Let {W} be the set of words representing indices to coordinates of points in {(S^1)^{2^n}} that have letters in 0,1 and 2, with 0 appearing only as the starting letter and are of length not more than {n}. For each word {w \in W} of length {k\le n} we define {p_{w}:(S^1)^{2^n} \rightarrow S} to be the projection map: {p_{w}(x_0,x_1,\ldots,x_{w},\ldots) = x_{w}}. Given {w\in W}, we define a map {\omega_{w}: (S^1)^{2^n} \rightarrow (S^1)^{2^n}} as follows:

\displaystyle p_{w1w'}(\omega_{w}(x)) = x_{w2w'}, \text{ for all words} \quad w1w' \in W

\displaystyle p_{w2w'}(\omega_{w}(x)) = x_{w1w'}, \text{ for all words} \quad w2w' \in W

\displaystyle p_w(\omega_w(x)) = -x_w

and for every other word {v \in W}, {p_v( \omega_w(x)) = x_v}.

For instance, for {x \in S^{8}} and {w = 1}, we have,

\displaystyle  \omega_{1}(x) = \omega_{1}(x_0,x_1,x_{11},x_{12},x_{111},x_{112},x_{121},x_{122}) = (x_0,-x_1,x_{12},x_{11},x_{121},x_{122},x_{111},x_{112})

Thus, {\omega_{w}} changes the sign of the coordinate with index {w} and swaps coordinates with indexes {w1v} with {w2v}, leaving all the other coordinates fixed. If {w_k} represents a subword of {w} consisting of first {k} letters from {w}, then using the definition of {\omega_k}, we note in particular, that {p_{w_k}( \omega_w(x)) = x_{w_k}}. Finally let {\text{len}: W \rightarrow \mathrm{I\!N}} to be the map that gives the length of a word {w} in {W}.

Definition 1 ({w}-antipodal map) For {w \in W}, we say that a map {P:(S^1)^{2^n} \rightarrow \mathrm{I\!R}^{2^n-1}} is {w}-antipodal, if,

\displaystyle {\tilde p_w}(P(\omega_{w}(x))) = -{\tilde p_w}(P(x))

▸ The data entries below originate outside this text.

Values estimated by a neural network for materials that may not exist (not simulated directly):

Calculations on C on Sb's site in Nb6GaSb5Te11 (R-3m) with ML-r²SCAN with HSE06 band edges (remark: further charges may be stable) yield a trap level E_t − E_v (0/-) of 0.30 eV. With ML-DD-RSH-CAM, we obtain for the O vacancy in trigonal uranium(VI) oxide (P3̄m1, No. 164) (remark: further charges may be stable) a trap level E_t − E_v (0/-) of 3.54 eV. With ML-DD-RSH-CAM, we obtain for N substituting for O in monoclinic LiCuCO₃ (P2₁/c, No. 14) (remark: further charges may be stable) a trap level E_t − E_v (0/-) of 2.82 eV. With ML-hybrid DFT (HSE06), we obtain for Mg substituting for Al in tetragonal AgHg₂AlS₄ (I4̄2m, No. 121) (remark: further charges may be stable) a trap level E_t − E_v (0/-) of 0.16 eV.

monolayer BiOBr on Os(0001)
functional: ML-r2SCAN+rVV10
rigid work of separation: 0.5 J/m2

cubic C(111)/tetragonal Si₃Ge(110) [diamond structure (100)]
functional: ML-r2SCAN+rVV10 with HSE06 band edges
hole barrier from C into Si₃Ge: -0.7 eV

Nb₇K₂₁Te₂Se₃₂ (No. 44), Nb-on-K antisite
functional: ML-r2SCAN+rVV10 with HSE06 band edges
remark: further charges may be stable
(+/0) level relative to the valence band maximum: 1.3 eV

Ga₂PtAl (No. 63)
functional: ML-r²SCAN
rigidity modulus: 44 GPa

VNaP₂S₆ (No. 43)
functional: ML-r2SCAN+rVV10
B_0: 25 GPa

CdCr₂Se₄ (cadmium chromium selenide) (No. 227)
functional: ML-GW (G0W0@r2SCAN)
predicted energy band gap: 1.3 eV

Al₃CuTi₆ (No. 11), (102̄) face
functional: ML-DFT-LDA
work function: 4.4 eV

Sb8Al (I4/mmm)
functional: ML-r²SCAN
E_f: 0.1 eV per atom

Re6RuOs (P-3m1), (01-18) surface
functional: ML-RPBE
N adsorption energy (RPBE): -1.3 eV

interface between LaNi and a-ZrO₂
functional: ML-r²SCAN
remark: a learned potential made the glass; this method failed a lab check
effective workfunction Φ_eff: 3.6 eV

HfO₂ (hafnia) (No. 14), N substituting for O
functional: ML-PBE0
remark: further charges may be stable
acceptor ionization energy (0/-): 2.5 eV

rhombohedral CdCN₂(011̄2)/tetragonal Sr₂TiO₄(001) interface
functional: ML-r2SCAN+rVV10
remark: this method failed a lab check
interfacial work of separation: 0.8 J/m2

non-crystalline HfZrSrON (25.8 at.% Hf, 6.2 at.% Zr, 4.4 at.% Sr, 54.8 at.% O and 8.9 at.% N)
functional: ML-r2SCAN with HSE06's shift
remark: a learned potential made the glass; this method failed a lab check
predicted Tauc gap: 4.1 eV

Na4Li4Ta2Nb4Te2O17 (P-1)
functional: ML-r2SCAN+U
average linear thermal expansivity at room temperature: 13 ppm/K

C₂H₆N₄LiO₄P (No. 15)
functional: ML-r2SCAN and r2SCAN+rVV10
clamped-ion dielectric permittivity ε(∞): 2.5

AlN(0001̄) with a HfW₂ overlayer
functional: ML-r2SCAN with HSE06 band edges
remark: this method failed a lab check
barrier height Φ_Bn: 1.2 eV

Theorem 2 Let {{f}: (S^1)^{2^n} \rightarrow \mathrm{I\!R}^{2^n-1}} be a continuous map with the {w}-antipodal property for each word {w \in W}. Suppose there exists {\mathbf{c} \in (S^1)^{2^n}} such that {f(\mathbf{c}) = \mathbf{0}}. Then the zero set of {f} contains a connected subset {\Lambda} which can be approximated arbitrarily closely in the Hausdorff distance by a smooth loop {L}, for which the projection map: {p_0 : L \rightarrow S^1}, {p_0(y_0,y_1,\ldots) = y_0} is not null-homotopic.

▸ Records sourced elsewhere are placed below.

According to an ML model of the study of a defect (r²SCAN+rVV10, against HSE06's band edges), In-site Co (Co$_{In}$) in indium(III) arsenide in F$\bar{4}$3m (remark: further charges may be stable) has a defect formation enthalpy at mid-gap E$_{F}$ under the growth conditions most favourable to the defect of 1.44 eV.

According to an ML model of the study of a defect (r²SCAN, against HSE06's band edges), H in an interstitial position (H$_{i}$) in titania in Pbca (remark: further charges may be stable) has a defect formation enthalpy at mid-gap E$_{F}$ under the growth conditions most favourable to the defect of -0.37 eV.

At the ML-r²SCAN with HSE06 band edges level, Mn in an interstitial position (Mn$_{i}$) in indium vanadate in P2/c (at the allowed chemical potentials that minimize its formation energy) (remark: further charges may be stable) shows a formation energy with the Fermi level at midgap of -0.69 eV.

According to ML-r²SCAN with HSE06 band edges, interstitial P in AsP6 in P2 (in the growth that favours it most) (remark: further charges may be stable) has a formation energy with the Fermi level at midgap of 1.60 eV.

According to ML-r²SCAN with HSE06 band edges, O-site C (C$_{O}$) in Ga$_{2}$Si$_{2}$O$_{7}$ in P2$_{1}$/c (at the allowed chemical potentials that minimize its formation energy) (remark: further charges may be stable) has a formation energy with the Fermi level at midgap of 4.09 eV.

At the ML model of the study of a defect (r²SCAN, against HSE06's band edges, with one trapped carrier's self-interaction removed) level, Cu in an interstitial position (Cu$_{i}$) in C$_{12}$H$_{16}$N$_{2}$ in P2$_{1}$/c (remark: further charges may be stable) shows a defect formation enthalpy at mid-gap E$_{F}$ under the growth conditions most favourable to the defect of 2.06 eV.

At the ML-r²SCAN with HSE06 band edges level, Mg on Ca's site in CaMgGe2O6 in C2/c (in the growth that favours it most) (remark: further charges may be stable) shows a formation energy with the Fermi level at midgap of 0.36 eV.

At the ML-r²SCAN with HSE06 band edges level, Li on Sr's site in Sr3CdO4 in Pmmm (in the growth that favours it most) (remark: further charges may be stable) shows a formation energy with the Fermi level at midgap of 0.58 eV.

The second lemma is a Borsuk Ulam type theorem which has a cleaner and simpler proof:

Lemma 2 Let {P} be a real valued function defined on the connected closed subset {\Lambda} on the torus {(S^1)^{k}} such that projection {p_1:S^1 \times (S^1)^{k-1} \rightarrow S^1} defined by {p_1(x,\mathbf{y}) = x} is not null-homotopic. Then there exists two points {(x,\mathbf{y_1})} and {(-x,\mathbf{y_2})} in {\Lambda} such that {P(x,\mathbf{y_1}) = P(-x,\mathbf{y_2})}.

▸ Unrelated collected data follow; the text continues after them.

Estimates, from a fitted model

# ML-estimated static dielectric constant ε(0); ML-estimated band gap energy [eV]; ML-estimated Debye temperature θ_D [kelvins]
Gd0.2Ho0.8FeS3: 21, 0.74, 306
SmNbCu2O6: 19, 2.16, 388
Ru2Nb4O13: 29, 1.11, 514
LaN4BrO8 [Cc]: 6.3, 3.23, 229
Y15LuO24: 12, 5.67, 479
YBa2O4: 23, 2.74, 338
PbTi0.48Sn0.52O3: 800, 3.20, 312
Sr2CuGe2O7: 9, 2.98, 382
ZnGeSb2: 17, 0.54, 259
O0.85Zr0.15: 9, 3.32, 327
V2ZrMgO8: 12, 3.06, 483
S0.5Te0.5: 19, 1.38, 166
Lu(BO2)3: 8, 7.15, 603
CaSnGeO5: 15, 4.44, 459
BaCo3P3.6As0.4O14: 8, 3.73, 487
Cs2La2Ti3S10: 41, 1.31, 236
Ca3MgP2O9: 10, 7.28, 583
Sr0.01Ba1.99DyNbCe0.018O6.04: 41, 3.76, 430
Sr3Ta2MnO9: 31, 2.97, 412
Sr3LaTa3S12 [R-3m]: 30, 1.59, 256
Ba3SmTa3O12: 31, 4.24, 363
Ca5Ta3NbO15: 33, 4.15, 469
Ca3MnNb2O9: 31, 2.47, 514
Sc6Zn4In4TeO18: 14, 3.62, 453
LiMg0.97Zn0.03PO4: 7.3, 8.24, 690
C2BrO: 3.7, 2.63, 170
Bi4MoO9: 46, 2.69, 253
SrTe4O10: 19, 3.47, 279
Sc3Cr0.95Rh0.05O6: 14, 3.19, 653
Mg4Sn3S10: 12, 2.29, 319
Sr0.08Ca0.92O [Fm-3m]: 13, 6.63, 608
CaSiP2O8: 7.5, 7.98, 649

Lets tackle this in a more natural setting shall we? which is a pdf document rather than html. Here it is.

Categories: Uncategorized


September 17, 2011 Leave a comment

The binomial like coefficients that we saw in earlier posts:

\displaystyle  C_r^n(y) = \prod_{i=1}^r \frac{(y^{n-i+1}-1)}{y^i-1}

are called {q}-binomial coefficients. In keeping with the existing convention we will use {q} as the indeterminate instead of {y} and write {\binom{n}{r}_q} for {C_r^n(q)}

It was established in an earlier post that:

\displaystyle  \prod_{i=1}^n(y^i-1) = \prod_{i=1}^n\Phi_i(y)^{\lfloor {n/i} \rfloor}

Using this identity we may reduce the {q}-binomial coefficient to:

\displaystyle  \binom{n}{r}_q = \prod_{i=2}^n \Phi_i(q)^{\lfloor n/i \rfloor - \lfloor r/i \rfloor - \lfloor (n-r)/i \rfloor } \ \ \ \ \ (1)

We also made use of the identity:

\displaystyle  \prod_{i=0}^n(t-q^i) = \sum_{j=0}^n \binom{n}{j}_q t^{n-j+1} q^{j(j+1)/2} (-1)^j \ \ \ \ \ (2)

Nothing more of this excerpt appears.